Survival of Representations and Warranties and Indemnification. The representations, undertakings, warranties and indemnifications made by the parties hereto in this Agreement shall survive the closing hereunder, regardless of any investigation made by any party hereto. However, no representation, undertaking, warranty or indemnity shall survive beyond any applicable statute of limitations.
Survival of Representations and Warranties and Indemnification. All representations and warranties made and indemnification provided hereunder and in any document, certificate or statement delivered pursuant hereto or in connection herewith shall survive the execution and delivery of this Agreement, the purchase of the Notes hereunder and the termination of this Agreement and shall survive until the termination as provided under the Indenture.
Survival of Representations and Warranties and Indemnification. All of the Borrower's representations and warranties and indemnifications contained in this Agreement shall survive the execution, delivery and acceptance thereof by the parties, notwithstanding any investigation by the Agent or any Lender or their respective agents.
Survival of Representations and Warranties and Indemnification. Survival of Representations and Warranties of Parent. All representations, warranties and covenants made herein or pursuant hereto by Parent shall survive the Closing only until October 31, 1998.
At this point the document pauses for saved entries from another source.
Relaxed structures from a DFT study of interstitial Mn in GeTe (R3m)

They can include metastable forms and reference structures, such as a clean host or a free molecule. Learned potentials proposed many of the starting structures, and made any amorphous part.

A periodic cell (Ge25MnTe25, charge -2, atomic moments summing to 3.1 μB), relaxed in r2SCAN+rVV10:
51
Lattice="0 0 -10.8076 10.4285 6.0209 -3.6025 0 -12.0418 -3.6025" pbc="T T T"
Ge 8.313 -4.814 -14.463
Ge 6.234 -8.43 -14.44
Te 2.161 -6 -12.962
Te 0.012 -9.654 -12.878
Te 6.242 -6.014 -12.879
Te 4.191 -2.455 -12.88
Te 6.28 1.169 -12.901
Te 8.348 4.811 -12.876
Te 8.349 -2.424 -12.833
Te 10.237 1.22 -12.728
Ge 4.139 -7.157 -10.974
Ge 2.149 -3.709 -10.976
Ge 6.419 -3.542 -10.959
Ge 0.055 -7.214 -10.929
Ge 8.352 -0.025 -10.88
Ge 8.292 -7.251 -10.788
Ge 4.141 -0.062 -10.789
Ge 10.414 3.563 -10.8
Mn 2.065 -6.05 -9.785
Te 0.006 -12.037 -9.297
Te 6.238 -8.432 -9.283
Te 2.094 -1.253 -9.284
Te 4.17 2.395 -9.292
Te 8.341 2.379 -9.263
Te 8.327 -4.843 -9.221
Te 4.333 -4.745 -9.248
Te 6.238 -1.236 -9.219
Te 10.404 -1.239 -9.244
Te 2.024 -8.63 -9.126
Ge 0.003 -9.642 -7.278
Ge 6.303 -6.021 -7.3
Ge 4.216 -2.404 -7.297
Ge 8.321 -2.445 -7.282
Ge 2.049 1.095 -7.293
Ge 10.413 1.202 -7.288
Ge 10.405 -6.021 -7.226
Ge 6.267 1.147 -7.228
Ge 2.068 -6.053 -7.13
Te 4.194 -7.243 -5.653
Te 2.099 -3.617 -5.651
Te 6.267 -3.63 -5.663
Te 4.191 -0.026 -5.67
Te 8.35 -0.013 -5.673
Ge 4.238 -4.802 -3.763
Ge 2.094 -8.476 -3.687
Ge 6.264 -1.269 -3.658
Ge 8.246 2.394 -3.693
Ge 2.097 -1.259 -3.629
Ge 4.138 2.386 -3.595
Te 0.005 -2.435 -2.087
Te 2.077 1.186 -2.061

A periodic cell (Ge25MnTe25, atomic moments summing to 3.3 μB), relaxed in r2SCAN+rVV10:
51
Lattice="0 0 -10.8076 10.4285 6.0209 -3.6025 0 -12.0418 -3.6025" pbc="T T T"
Ge 10.383 -1.224 -14.463
Ge 6.225 -8.446 -14.443
Ge 8.301 -4.846 -14.448
Te 4.261 -2.429 -12.955
Te 8.362 -2.391 -12.958
Te 0.036 -9.615 -12.922
Te 4.202 -9.6 -12.883
Te 2.098 -5.995 -12.949
Te 6.25 -5.996 -12.94
Te 10.427 -6.012 -12.944
Te 6.247 1.194 -12.884
Te 10.4 1.212 -12.905
Te 8.35 4.802 -12.899
Mn 1.886 -1.266 -11.945
Ge 4.156 -7.264 -10.867
Ge 8.236 -7.191 -10.915
Ge 2.048 -3.73 -10.871
Ge 10.374 -3.655 -10.92
Ge 4.175 -0.006 -10.859
Ge 8.316 -0.005 -10.858
Ge 10.346 3.578 -10.944
Ge 2.055 -10.818 -10.847
Ge 6.216 -3.621 -10.832
Te 2.115 -8.415 -9.322
Te 6.252 -8.415 -9.344
Te 4.238 -4.804 -9.29
Te 8.389 -4.824 -9.33
Te 6.306 -1.2 -9.289
Te 8.338 2.404 -9.311
Te 2.107 -1.209 -9.197
Ge 6.191 -6.02 -7.28
Ge 4.178 -2.438 -7.253
Ge 8.287 -2.398 -7.266
Ge 10.404 1.09 -7.319
Ge 6.25 1.206 -7.332
Ge 2.033 -6.037 -7.245
Ge 10.265 -5.983 -7.234
Te 2.116 -10.731 -5.766
Te 4.19 -7.212 -5.756
Te 10.246 3.499 -5.775
Te 0.02 -7.242 -5.727
Te 2.1 -3.614 -5.743
Te 6.278 -3.593 -5.721
Te 4.216 0.026 -5.713
Te 8.353 -0.01 -5.731
Ge 2.14 -1.175 -3.79
Ge 4.096 -4.847 -3.722
Ge 6.259 -1.164 -3.705
Ge 4.215 2.394 -3.724
Ge 2.053 -8.458 -3.65
Ge 8.305 2.386 -3.64

A periodic cell (Ge25MnTe25, atomic moments summing to 3.3 μB), relaxed in r2SCAN+rVV10:
51
Lattice="0 0 -10.8076 10.4285 6.0209 -3.6025 0 -12.0418 -3.6025" pbc="T T T"
Te 8.347 -7.22 -16.529
Ge 6.153 -8.442 -14.513
Ge 8.326 -4.854 -14.49
Ge 10.405 -1.233 -14.462
Te 0.002 -9.603 -12.925
Te 4.154 -9.64 -12.919
Te 2.128 -6.017 -12.929
Te 6.275 -6.014 -12.937
Te 4.173 -2.396 -12.926
Te 8.356 -2.409 -12.944
Te 6.214 1.182 -12.871
Ge 8.419 -7.101 -11.051
Ge 4.146 -0.017 -10.957
Ge 4.114 -7.254 -10.9
Ge 6.208 -3.662 -10.886
Ge 10.398 -3.632 -10.866
Ge 8.281 -0.078 -10.916
Ge 2.069 -3.644 -10.85
Te 8.332 2.404 -9.493
Te 2.11 -8.44 -9.345
Te 0.008 -4.818 -9.324
Te 4.201 -4.829 -9.319
Te 8.359 -4.791 -9.325
Te 2.083 -1.202 -9.298
Te 6.241 -1.212 -9.314
Te 6.185 -8.423 -9.24
Ge 0.074 -2.369 -7.383
Ge 6.083 1.11 -7.362
Ge 2.046 -6.026 -7.286
Ge 6.225 -6.032 -7.255
Ge 4.158 -2.414 -7.315
Ge 8.295 -2.448 -7.302
Ge 2.069 1.186 -7.317
Ge 10.395 -6.024 -7.246
Mn 8.373 2.425 -6.767
Te 0.015 -7.206 -5.733
Te 4.175 -7.214 -5.733
Te 2.097 -3.603 -5.727
Te 6.265 -3.585 -5.744
Te 0.014 0.005 -5.729
Te 4.15 -0.011 -5.71
Te 8.314 -0.064 -5.642
Ge 0.172 -4.809 -3.826
Ge 2.02 -8.451 -3.688
Ge 4.149 -4.83 -3.671
Ge 2.118 -1.187 -3.705
Ge 6.231 -1.202 -3.687
Ge 4.158 2.386 -3.689
Ge 8.259 2.357 -3.685
Te 0.128 -2.34 -2.052
Te 2.095 1.202 -2.116

A periodic cell (Ge25MnTe25, charge -5, atomic moments summing to 2.7 μB), relaxed in r2SCAN+rVV10:
51
Lattice="0 0 -10.8076 10.4285 6.0209 -3.6025 0 -12.0418 -3.6025" pbc="T T T"
Ge 6.216 -8.43 -14.632
Ge 8.398 -4.821 -14.591
Te 2.11 -6.066 -12.855
Te 8.354 -2.47 -12.867
Te 6.246 1.179 -12.866
Te 8.308 4.767 -12.866
Te 0.008 -9.703 -12.847
Te 6.29 -6.081 -12.813
Te 4.206 -2.433 -12.816
Ge 0.03 -7.305 -10.976
Ge 4.241 -7.244 -11.017
Ge 2.18 -3.606 -10.982
Ge 6.269 -3.637 -10.979
Ge 4.199 -0.041 -10.988
Ge 8.379 -0.023 -10.977
Te 0.002 -4.856 -9.403
Te 2.059 -8.502 -9.265
Te 4.179 -4.842 -9.267
Te 2.101 -1.256 -9.268
Te 8.331 -4.881 -9.236
Te 10.407 -1.314 -9.213
Te 6.263 -1.249 -9.218
Te 4.152 2.368 -9.233
Te 8.27 2.364 -9.205
Ge 2.195 -6.099 -7.478
Ge 0.021 -2.343 -7.477
Ge 0.024 -9.728 -7.441
Ge 6.329 -6.06 -7.371
Ge 4.302 -2.378 -7.426
Ge 8.358 -2.428 -7.354
Ge 2.114 1.217 -7.363
Ge 8.39 4.83 -7.357
Ge 6.281 1.151 -7.347
Mn 0.25 -4.721 -6.575
Te 4.184 -7.249 -5.604
Te 6.3 -3.656 -5.635
Te 0.024 -0.05 -5.609
Te 8.319 -0.059 -5.644
Te 4.187 -0.014 -5.63
Te 6.241 3.592 -5.643
Te 2.307 -3.532 -5.469
Ge 2.168 -8.458 -3.76
Ge 6.295 -1.225 -3.787
Ge 4.227 2.391 -3.775
Ge 8.328 2.414 -3.781
Ge 4.225 -4.858 -3.737
Ge 0.018 -4.848 -3.734
Ge 2.112 -1.208 -3.742
Te 0.012 -2.434 -2.051
Te 2.092 1.199 -2.008
Ge 0.048 0.005 -0.194

A periodic cell (Ge25MnTe25, charge -4, atomic moments summing to 0.5 μB), relaxed in r2SCAN+rVV10:
51
Lattice="0 0 -10.8076 10.4285 6.0209 -3.6025 0 -12.0418 -3.6025" pbc="T T T"
Te 10.392 -3.603 -16.489
Ge 10.382 -1.17 -14.64
Ge 8.313 -4.865 -14.532
Te 6.262 -6.052 -12.879
Te 2.029 -6.048 -12.876
Te 6.263 1.193 -12.872
Te 4.151 -2.437 -12.836
Te 8.33 -2.43 -12.842
Te 8.331 4.81 -12.818
Ge 2.107 -3.585 -10.96
Ge 8.345 0.056 -11.034
Ge 6.377 3.68 -11.026
Ge 4.198 -7.352 -10.922
Ge 6.261 -3.558 -10.937
Ge 10.424 -3.624 -10.94
Ge 4.145 -0.07 -10.948
Ge 10.373 3.613 -10.929
Te 2.079 -1.244 -9.284
Te 6.202 -1.242 -9.272
Te 4.134 2.383 -9.295
Te 8.318 2.426 -9.279
Te 1.958 -8.436 -9.195
Te 4.154 -4.86 -9.218
Te 0.029 -4.834 -9.214
Te 8.319 -4.813 -9.22
Te 10.4 -1.211 -9.232
Ge 4.177 -2.47 -7.437
Ge 8.38 -2.406 -7.355
Ge 2.192 1.264 -7.4
Ge 8.411 4.856 -7.434
Ge 2.113 -6 -7.35
Ge 6.239 -5.999 -7.332
Ge 6.167 1.284 -7.319
Mn 4.348 2.506 -6.295
Te 4.167 -7.218 -5.668
Te 0.019 0.012 -5.678
Te 2.062 -3.616 -5.638
Te 6.259 -3.584 -5.616
Te 4.105 -0.112 -5.593
Te 8.298 0.006 -5.612
Te 10.418 3.587 -5.618
Te 6.498 3.747 -5.581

Survival of Representations and Warranties and Indemnification. The parties, intending to modify the applicable statutes of limitations, agree that: (a) the representations and warranties of the parties hereto contained in Section 3.01 (Organization, Authority and Qualification - Sellers), Section 3.02 (Organization, Authority and Qualification - Companies), Section 3.03 (Capitalization), Section 3.04(a) and (b) (No Violation), Section 3.18 (Brokers), Section 4.01 (Organization and Authority – Purchaser), Section 4.02(a) and (b) (No Conflict), Section 4.05 (Investment Purpose), and Section 4.08 (Brokers) of this Agreement (the “Fundamental Representations”) shall survive the Closing until the 60th day after the expiration of the applicable statute of limitation; (b) the representations and warranties of the parties hereto contained in Section 3.11 (Environmental) shall survive for a period of four years following the Closing; (c) all other representations and warranties of the parties hereto shall survive for a period of 15 months following the Closing; provided, with respect to clauses (a) through (c) above, that any claim made in good faith and with reasonable specificity in respect of representations and warranties that survive the Closing, by the party seeking to be indemnified within the time periods set forth in this Section 9.01 shall survive, if pursued in a reasonably diligent and timely matter, until such claim is finally and fully resolved; (e) all covenants of the Parties to be performed prior to the Closing shall expire at the Closing; and (f) all covenants of the Parties to be performed after the Closing shall expire in accordance with their respective terms. Upon the termination of any of the survival periods set forth in this Section 9.01 above, the representations and warranties, in each case, shall terminate, together with any associated right of indemnification hereunder.
Survival of Representations and Warranties and Indemnification. The parties shall have the mutual rights of indemnification set forth in Schedule 8 attached hereto.